Best for Fruit Trees: DCM Telescoping Cut and Hold Bypass Garden Pruner
Got fruit trees? Lucky you, but you also have some work to do to reap those delicious rewards and keep your trees looking good. These pruners are designed to do just that. They extend from 6.5' to 13' to make ladder-free trimming easy. While the scissor-action blades will cut smaller branches, there’s also a detachable saw blade designed for cutting thicker ones. These pruners are also equipped with a “hold” system that lets you harvest your fruit. Instead of branches just dropping to the ground after they’re cut, they're actually held until you release them into the fruit harvesting pocket.

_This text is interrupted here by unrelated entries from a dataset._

First-principles data

HISS gives a neutral vacant molybdenum site (next to 5 S and 1 Te) in a sheet of Mo₄S₅Se₂Te (36-atom cell) (remark: doubtful) a calculated largest eigenvalue gap in the neighborhood of the Fermi level of 0.776 eV, a calculated gap between the highest occupied and lowest unoccupied levels of 0.776 eV and a total spin moment m_s of the cell of 0.000 μB.
DFT-HSE06 gives a neutral silicon antisite on the germanium site in GeIn₂O₇Si (Cm) (44-atom cell) a calculated largest eigenvalue gap in the neighborhood of the Fermi level of 4.327 eV and a calculated gap between the highest occupied and lowest unoccupied levels of 4.327 eV.
DD-RSH-CAM predicts that a neutral Al-on-Cr antisite (site 2 of 2) in ScCr2AlS6 (R3) (30-atom cell) has a calculated largest eigenvalue gap in the neighborhood of the Fermi level of 1.931 eV, a calculated gap between the highest occupied and lowest unoccupied levels of 1.931 eV, a total spin moment m_s of the cell of 15 μB and a largest atomic spin magnetic moment of 3.046 μB.
DFT-HSE06 predicts that Pd₂Se₃Tl (P-3m1) (remark: doubtful) has a calculated largest eigenvalue gap in the neighborhood of the Fermi level of 0.714 eV and a calculated gap between the highest occupied and lowest unoccupied levels of 0.714 eV.
DFT-HSE06 predicts that scandium replacing aluminum in barium aluminate (P6₃22) (1 in 12) has a calculated largest eigenvalue gap in the neighborhood of the Fermi level of 5.491 eV and a calculated gap between the highest occupied and lowest unoccupied levels of 5.491 eV. In experiments on undoped BaAl2O4 (P63), the band gap is 5.8 eV (approximate).
DFT-r2SCAN gives calcium strontium orthosilicate (P2₁/m) a calculated largest eigenvalue gap in the neighborhood of the Fermi level of 5.357 eV and a calculated gap between the highest occupied and lowest unoccupied levels of 5.357 eV.
r2SCAN+rVV10 gives a neutral lithium interstitial in B₅N₄P (Imm2) (70-atom cell) (remark: doubtful: the cell isn't fully relaxed) a calculated largest eigenvalue gap in the neighborhood of the Fermi level of 0.610 eV and a calculated gap between the highest occupied and lowest unoccupied levels of 0.000 eV.
DFT-HSE06 predicts that AuLa₃S₆ (P-1) has a calculated largest eigenvalue gap in the neighborhood of the Fermi level of 1.685 eV and a calculated gap between the highest occupied and lowest unoccupied levels of 1.685 eV.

| Compound | Symmetry | System | Theory | Result | experimental value |
|---|---|---|---|---|---|
| RuIr | P-6m2 | - | DFT (PBE) | mean atomic volume 14.1 Å³ per atom | - |
| Hf2SnSiO8 | I-4m2 | -1.2% uniaxial strain along [110] | r2SCAN meta-GGA | mean atomic volume 11.9 Å³ per atom | - |
| CeB6 (cerium hexaboride) | Pm-3m | - | DFT (PBEsol) | density of states N(E) averaged over approximately EF ± 0.2 eV 0.811 states/eV per atom; DOS spin polarization near EF 56.10 %; maximum spin magnetic moment on a single atom 0.487 Bohr magnetons | ordered moment = 0.7 μB (CaB6 type, for Ce, 1.3 K) |
| CaFe2TiO6 | R3 | - | MACE-MPA-0 (machine-learned potential) | elastic tensor component C44 55.15 GPa; Hill-averaged Poisson ratio 0.329; polycrystalline longitudinal sound velocity 7.404 km/s; S-wave velocity of the polycrystalline material 3.741 km/s; θD from the mean sound velocity 554.5 K | - |
| Pb4C3Ge | Cm | - | SevenNet-0 (machine-learned potential) | B0 42 GPa | - |
| ordered Zr0.5Ti0.5Ge | Amm2 | - | DFT-LDA | mean atomic volume 16.6 Å³ per atom | - |
| In2GaAs2Sb | P3m1 | - | PET-OMAD-S (machine-learned potential) | ΔHf -0.13 eV per atom | - |
| tetragonal germania | - | ε_[100] = -1.6%, uniaxial | rigid-ion Morse (force field) | wavenumber of the lowest-lying optical phonon at the Brillouin zone centre (negative if imaginary) 217.4 cm-1 | - |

Computed values

Calculations on scheelite-type strontium molybdate (I4_1/a) (biaxially strained by +4.5% in the (100) plane) with r2SCAN yield an energy relative to the unstrained cell of 18.36 meV/atom and a mean in-plane stress, positive in tension of 4.221 GPa.

With PET-OMAD-S (machine-learned potential), we obtain for the strontium silver magnesium phosphide Sr3Ag2Mg2P4 (P-3m1) (biaxially strained by -1% in the (10-10) plane) an energy relative to the unstrained cell of 1.630 meV/atom and a mean in-plane stress, positive in tension of -1.169 GPa.

With r2SCAN+D3(BJ), we obtain for ordered InSe0.75S0.25 (R3m) (uniaxial strain ∥ [11-20]: +1%) an energy relative to the unstrained cell of 0.544 meV/atom and a uniaxial stress, positive in tension of 0.601 GPa.

Calculations on BiSBr (bismuth sulfide bromide) (P2_1/m) (biaxially strained by -0.8% in the (100) plane) with r2SCAN+D3(BJ) yield an energy relative to the unstrained cell of 0.443 meV/atom and a mean in-plane stress, positive in tension of -0.293 GPa.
Simulation summary

compound & space group & case & functional & WF [eV] \\
\hline
MgPtPd$_4$ & #65 & (010)-oriented surface, film thickness 17.4 Å & SOGGA & 4.97 \\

r2SCAN+rVV10 gives tetragonal RbNaNi2Rh2AlSi3 in P4mm a ρ_calc of 4.94 g/cm3, a cohesive energy of 4.61 eV atom⁻¹ and a N(EF) of 0.447 per eV per atom.

r2SCAN gives triclinic LiCu5Mg3Zn4Al4Se16(010) in P1 a γ_surf of 0.46 J/m2.

r2SCAN+rVV10 predicts that BaLaPd2 in Pmmn has a net spin moment of 0.00 μB/atom.

r2SCAN predicts that the (010) surface of CdSc4Hf(AsO4)6 in C2 has a γ_surf of 0.70 J/m2.

RPBE gives tetragonal Ti5AlGeSi8(001) in I4_1/a a DFT (RPBE) adsorption energy for N* of -0.71 eV.

r2SCAN gives cubic silver iridium oxide AgIrO3(110) in F-43m (slab: large) an E_ads of H2O (r2SCAN) of -0.99 eV, an E_ads of NH3 (r2SCAN) of -1.63 eV and an E_ads(H2O) − E_ads(NH3) (r2SCAN) of 0.64 eV.

r2SCAN predicts that Ta19Nb4Bi2 in P4/mmm has a formation energy from the elements of 0.00 eV atom⁻¹.

HSE06 gives tetragonal SrNiSi4O10 in P4/ncc a calculated VBM–CBM gap of 3.65 eV.

r2SCAN+rVV10 gives clinopyroxene magnesium metagermanate a splitting between the lowest and next conduction bands at the conduction band minimum of 2.23 eV, a closest approach in energy of the top valence band to the next lower band around the VBM of 0.44 eV, a hole effective mass in the lightest direction of 0.91 m0, a hole effective mass in the heaviest direction of 7.49 m0, a splitting between the spin-up and spin-down valence band maxima of 0.00 eV and an energy separation to the next band at the valence band maximum of 0.60 eV.

HSE06+D3 gives monoclinic NaLiCdGeS4 in Pc a calculated smallest direct band-gap energy Eg,dir of 3.37 eV, a calculated fundamental gap including spin–orbit effects of 3.37 eV, a ρ_calc of 3.22 g/cm3 and an energy relative to competing phases of 26 meV per atom.

r2SCAN gives tetragonal Be5Sb2Te4 in I4_1/amd a K0 of 58 GPa.

r2SCAN+rVV10 gives hexagonal ordered Ba1.5Sr1.5BiN(21-30) in P6_3/mmc (remark: may be polar) a γ_surf of 0.80 J/m2.

r2SCAN gives hexagonal Ni3Pt6InSn2Sb6 in P-62m a ρ_calc of 11.58 g/cm3, an energy relative to competing phases of 16 meV per atom, a cohesive energy of 4.47 eV atom⁻¹ and a N(EF) of 0.44 per eV per atom.

r2SCAN gives triclinic strontium lead copper sulfide Sr3Pb4Cu2S8 in P-1 a formation energy from the elements of -1.20 eV atom⁻¹.

r2SCAN+rVV10 gives tetragonal ordered HgGe0.5Si0.5P2 in I-42m a formation energy from the elements of 0.02 eV atom⁻¹.

r2SCAN+U+rVV10 predicts that trigonal magnesium nickel fluoride MgNi2F6 in P-31m has a shear elastic modulus of 51 GPa and a Young's modulus of 133 GPa.

r2SCAN predicts that tetragonal RbBa3Hf3O8ClF2 in P4/nmm has a calculated smallest direct band-gap energy Eg,dir of 4.33 eV.

HSE06+D3 predicts that tetragonal ordered In0.25Ga0.25Al0.5Sb in I-42m has a cell volume per atom of 29.2 Å^3/atom.

r2SCAN gives ZnWN2 in R3m a net spin moment of 0.00 μB/atom.

r2SCANh gives hexagonal Ca6Cu6BiSbP4 in P-6 a ρ_calc of 4.88 g/cm3 and an energy relative to competing phases of 48 meV per atom.

r2SCAN predicts that monoclinic zirconium germanide Zr5Ge2(11-1) in C2/c has a vacuum work function of 3.58 eV.

r2SCAN+rVV10 predicts that monoclinic scandium(III) sulfide in P2_1/m has a shear elastic modulus of 29 GPa and a Young's modulus of 73 GPa.

r2SCAN predicts that orthorhombic lithium copper silicide LiCu3Si in Cmcm has a formation energy from the elements of -0.15 eV atom⁻¹.

r2SCAN predicts that tetragonal intermetallic W7Mn2Pt3 in P4/mmm has a calculated VBM–CBM gap of 0.00 eV.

They’re also lightweight (it weighs just 2.5 pounds), ergonomically designed and has a comfort grip to make your work easier and more enjoyable. Now for those fruit pies…
We bought two top-rated pruners that our reviewers tested for three hours. We asked our testers to consider the most important features when using these pruners, from size to ease of use. We’ve outlined the key takeaways here so that you, too, know what to look for when shopping.
Type The job at hand should be the biggest factor driving your choice of pruners. If you are looking to trim trees, then you want a pair made to reach branches, while if you just want to trim occasional plants, then you don’t need anything too large. Consider how often you’ll be using your pruners and the plants and trees in your yard to determine how specialized your pruners should be and if you will need more than one pair.
Size The type of job you’re tackling will certainly influence the size of pruners you want to pick, but so should the size of your hands and how much weight you’re able to handle comfortably. Some are made specifically for those with small hands, and they come in a variety of materials, some of which are heavier than others.
Ease of use Pruning can be a tough job, but the right pair of pruners can make the job easier. From those with ergonomic grips to special handles built for comfort, there are various factors that will affect how easy they are to use. Some are made specifically for people with hands that have been weakened by arthritis, age, and other factors.